Over 100 years ago, John Dewey said that education that aims only to teach skills will raise children who are preparingto be ruled over.

The same risk exists today.  But today we have a choice.  Will we teach skills, or give children a real education?  A “real” education, John Dewey said, is one based on meaningful work.  It includes the arts, projects, critical thinking, activism and stewardship.

My concern is that the public school system is not designed to make real education happen.  Under the false call for “Accountability”  there is pressure in public education for compliance, achieving standardized test results and following prescribed curriculum and instruction.

John Dewey would tell us not to make school the place where students passively spend time to prepare for their adult lives by memorizing information.  Instead, create schools in which students are in the practice of thinking of themselves as problem-solvers, behaving as active participants in our democracy, and carrying a vision of themselves as capable, worthy and compassionate citizens of the earth.

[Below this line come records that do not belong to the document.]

Relaxed structures: Ge2TeSe

A uniaxial stress strained Ge2TeSe along [100]. Positive strain is tensile. Indices refer to the conventional cell of the ordered crystal (Pmc21). The atoms and the rest of the lattice relaxed, so that the only stress is the imposed one.

Ge2TeSe (Pmc21), -1.2% uniaxial strain along [100], relaxed in rev-vdW-DF2 (VASP):
{"group": "Pmc2_1", "cell": {"a": 4.032, "b": 4.47, "c": 11.542}, "sites": [["Ge", "2a", 0, 0.1106, 0.6252], ["Ge", "2b", 0.5, 0.3299, 0.3652], ["Se", "2b", 0.5, 0.2683, 0.1452], ["Te", "2a", 0, 0.2408, 0.8645]]}

Ge2TeSe (Pmc21), -2.4% uniaxial strain along [100], relaxed in rev-vdW-DF2 (VASP):
{"group": "Pmc2_1", "cell": {"a": 3.983, "b": 4.534, "c": 11.498}, "sites": [["Ge", "2a", 0, 0.1085, 0.623], ["Ge", "2b", 0.5, 0.3319, 0.3674], ["Se", "2b", 0.5, 0.2659, 0.1464], ["Te", "2a", 0, 0.2437, 0.8631]]}

Ge2TeSe (Pmc21), -3.6% uniaxial strain along [100], relaxed in rev-vdW-DF2 (VASP):
{"group": "Pmc2_1", "cell": {"a": 3.934, "b": 4.604, "c": 11.444}, "sites": [["Ge", "2a", 0, 0.1109, 0.621], ["Ge", "2b", 0.5, 0.3297, 0.3699], ["Se", "2b", 0.5, 0.2587, 0.1477], ["Te", "2a", 0, 0.2509, 0.8615]]}

Ge2TeSe (Pmc21), -3.6% uniaxial strain along [100], other dimensions held, relaxed in rev-vdW-DF2 (VASP):
{"group": "Pmc2_1", "cell": {"a": 3.934, "b": 4.409, "c": 11.592}, "sites": [["Ge", "2a", 0, 0.1041, 0.6248], ["Ge", "2b", 0.5, 0.3334, 0.3644], ["Se", "2b", 0.5, 0.2845, 0.1449], ["Te", "2a", 0, 0.227, 0.866]]}
Relaxed structures: CuAlSe2

In CuAlSe2, one Cu atom in 10 was replaced by P or Ti. All runs used one cell of 40 atoms, in which the atoms and the lattice relaxed.

P substituting for Cu in CuAlSe2 (I-42d), 1 in 10, relaxed in r2SCAN:
40
Lattice="2.9233 8.2782 -5.4885 -2.89 -8.319 -5.5343 -8.5923 2.7085 -5.4747" pbc="T T T"
P -7.564 4.521 -14.261
Al -5.741 2.925 -14.011
Cu -8.627 -0.061 -13.748
Se -7.116 -1.43 -12.453
Se -4.425 1.43 -12.543
Se -6.98 4.013 -12.032
Al -8.438 -2.845 -11.071
Cu -5.729 0.021 -11.067
Al -3.05 2.716 -11.094
Cu -5.654 5.672 -10.797
Cu 0.081 0.247 -10.702
Se -6.976 -4.239 -9.807
Se -4.395 -1.476 -9.686
Se -1.82 1.29 -9.71
Se -9.865 -1.482 -9.611
Se -7.222 1.324 -9.619
Se -4.295 4.123 -9.566
Se -4.247 9.579 -9.599
Cu -5.75 -2.864 -8.254
Al -3.026 -0.116 -8.279
Cu -5.776 2.712 -8.228
Al -2.783 5.447 -8.221
Al -8.585 0.01 -8.128
Se -1.248 4.08 -7.03
Se -7.154 -1.436 -6.859
Se -1.474 -1.395 -6.874
Se -4.32 1.322 -6.859
Se -4.351 -4.215 -6.82
Se -7.145 4.147 -6.805
Se 1.495 6.938 -6.786
Cu -2.669 2.716 -5.672
Al -0.046 5.525 -5.559
Cu -2.869 -2.834 -5.463
Al -5.734 -0.044 -5.485
Al -0.125 0.004 -5.439
Se -4.32 -1.421 -4.113
Se 1.335 4.209 -4.067
Se -1.47 1.375 -4.046
Cu -2.935 -0.017 -2.671
Al -0.035 2.774 -2.698

P substituting for Cu in CuAlSe2 (I-42d), 1 in 10, relaxed in PBEsol:
40
Lattice="2.9049 8.2162 -5.4467 -2.8762 -8.2474 -5.4806 -8.56 2.6959 -5.4331" pbc="T T T"
P -7.489 4.499 -14.333
Al -5.664 2.906 -13.89
Cu -8.602 -0.074 -13.61
Se -4.411 1.375 -12.424
Se -7.119 -1.417 -12.313
Se -6.983 4.037 -12.042
Cu -5.734 0.011 -10.97
Al -3.063 2.69 -10.978
Al -8.421 -2.848 -10.885
Cu -5.665 5.621 -10.769
Cu 0.039 0.242 -10.616
Se -6.857 -4.223 -9.717
Se -4.417 -1.464 -9.61
Se -7.151 1.354 -9.556
Se -9.866 -1.384 -9.537
Se -1.795 1.336 -9.544
Se -4.34 4.113 -9.493
Se -4.283 9.531 -9.482
Cu -5.721 -2.835 -8.155
Al -3.043 -0.118 -8.199
Al -8.538 0.065 -8.056
Cu -5.754 2.706 -8.142
Al -2.794 5.402 -8.14
Se -1.197 4.014 -7.034
Se -7.123 -1.421 -6.806
Se -1.49 -1.422 -6.816
Se -4.301 1.361 -6.781
Se -4.34 -4.164 -6.737
Se -7.128 4.093 -6.731
Se 1.499 6.95 -6.691
Cu -2.597 2.695 -5.657
Al -0.053 5.482 -5.526
Cu -2.894 -2.785 -5.409
Al -5.727 -0.012 -5.419
Al -0.117 0.007 -5.434
Se -4.297 -1.389 -4.056
Se -1.476 1.354 -4.021
Se 1.35 4.171 -4.046
Al -0.034 2.751 -2.672
Cu -2.9 -0.022 -2.645

Ti substituting for Cu in CuAlSe2 (I-42d), 1 in 10, spin-polarized, relaxed in r2SCAN:
{"group": "I-4", "cell": {"a": 12.596, "c": 11.073}, "sites": [["Al", "2a", 0, 0, 0], ["Al", "2d", 0, 0.5, 0.75], ["Al", "8g", 0.1001, 0.3039, 0.503], ["Al", "8g", 0.1021, 0.7975, 0.2468], ["Cu", "2c", 0, 0.5, 0.25], ["Cu", "8g", 0.0981, 0.7987, 0.7516], ["Cu", "8g", 0.1012, 0.299, 0.9995], ["Se", "8g", 0.0491, 0.6497, 0.1233], ["Se", "8g", 0.05, 0.6492, 0.6259], ["Se", "8g", 0.0512, 0.1485, 0.8752], ["Se", "8g", 0.0519, 0.1607, 0.3686], ["Se", "8g", 0.2487, 0.2499, 0.6252], ["Ti", "2b", 0, 0, 0.5]]}

Ti substituting for Cu in CuAlSe2 (I-42d), 1 in 10, spin-polarized, relaxed in PBEsol:
{"group": "I-4", "cell": {"a": 12.496, "c": 11.061}, "sites": [["Al", "2a", 0, 0, 0], ["Al", "2d", 0, 0.5, 0.75], ["Al", "8g", 0.1003, 0.3041, 0.5037], ["Al", "8g", 0.1021, 0.7974, 0.2468], ["Cu", "2c", 0, 0.5, 0.25], ["Cu", "8g", 0.098, 0.7994, 0.751], ["Cu", "8g", 0.1012, 0.299, 0.9995], ["Se", "8g", 0.0469, 0.6484, 0.1233], ["Se", "8g", 0.0501, 0.1506, 0.8753], ["Se", "8g", 0.0523, 0.6503, 0.626], ["Se", "8g", 0.0525, 0.1582, 0.3698], ["Se", "8g", 0.2487, 0.7513, 0.8744], ["Ti", "2b", 0, 0, 0.5]]}

Relaxed crystal structures

SrAl2Sb2O7 (R32), relaxed in r2SCAN:
{"group": "R32", "cell": {"a": 5.36, "c": 23.355}, "sites": [["Sr", "3a", 0, 0, 0], ["Al", "6c", 0, 0, 0.4263], ["Sb", "6c", 0, 0, 0.2214], ["O", "3b", 0, 0, 0.5], ["O", "18f", -0.0002, 0.613, 0.0672]]}

SrAl2Sb2O7 (R-3), relaxed in r2SCAN:
{"group": "R-3", "cell": {"a": 5.381, "c": 23.066}, "sites": [["Sr", "3a", 0, 0, 0], ["Al", "6c", 0, 0, 0.4254], ["Sb", "6c", 0, 0, 0.2221], ["O", "3b", 0, 0, 0.5], ["O", "18f", -0.0001, 0.6113, 0.0661]]}

Al4C3 (R-3m), relaxed in r2SCANh:
{"group": "R-3m", "cell": {"a": 3.332, "c": 24.904}, "sites": [["Al", "6c", 0, 0, 0.1301], ["Al", "6c", 0, 0, 0.2935], ["C", "3a", 0, 0, 0], ["C", "6c", 0, 0, 0.2168]]}

SrAl2As2O7 (R-3), relaxed in r2SCAN:
{"group": "R-3", "cell": {"a": 5.215, "c": 23.423}, "sites": [["Sr", "3a", 0, 0, 0], ["Al", "6c", 0, 0, 0.4277], ["As", "6c", 0, 0, 0.2289], ["O", "3b", 0, 0, 0.5], ["O", "18f", 0.4066, 0.0123, 0.0658]]}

We need to empower our teachers to teach this way.  The power to create, to collaborate, to be creative, to make mistakes.  One of my favorite educators, Deb Meir, (http://deborahmeier.com) refers to the time children spend “in the company of adults.”  These adults are the teachers, who serve as a model for what it’s like to be empowered.  She asks us to consider the time our children spend in school, in the company of teachers.  Are they with teachers who feel empowered?

We need a real education for every student in Baltimore.  To do that, we need to empower the teachers.

It all comes back to empowering the schools.

Let’s design public education to make that happen.  Let’s allow every school to intentionally define its mission, design its environment, build the team of teachers, and create the best school together that they can imagine.

Empowered schools, empowered teachers, empowered students.  New rules.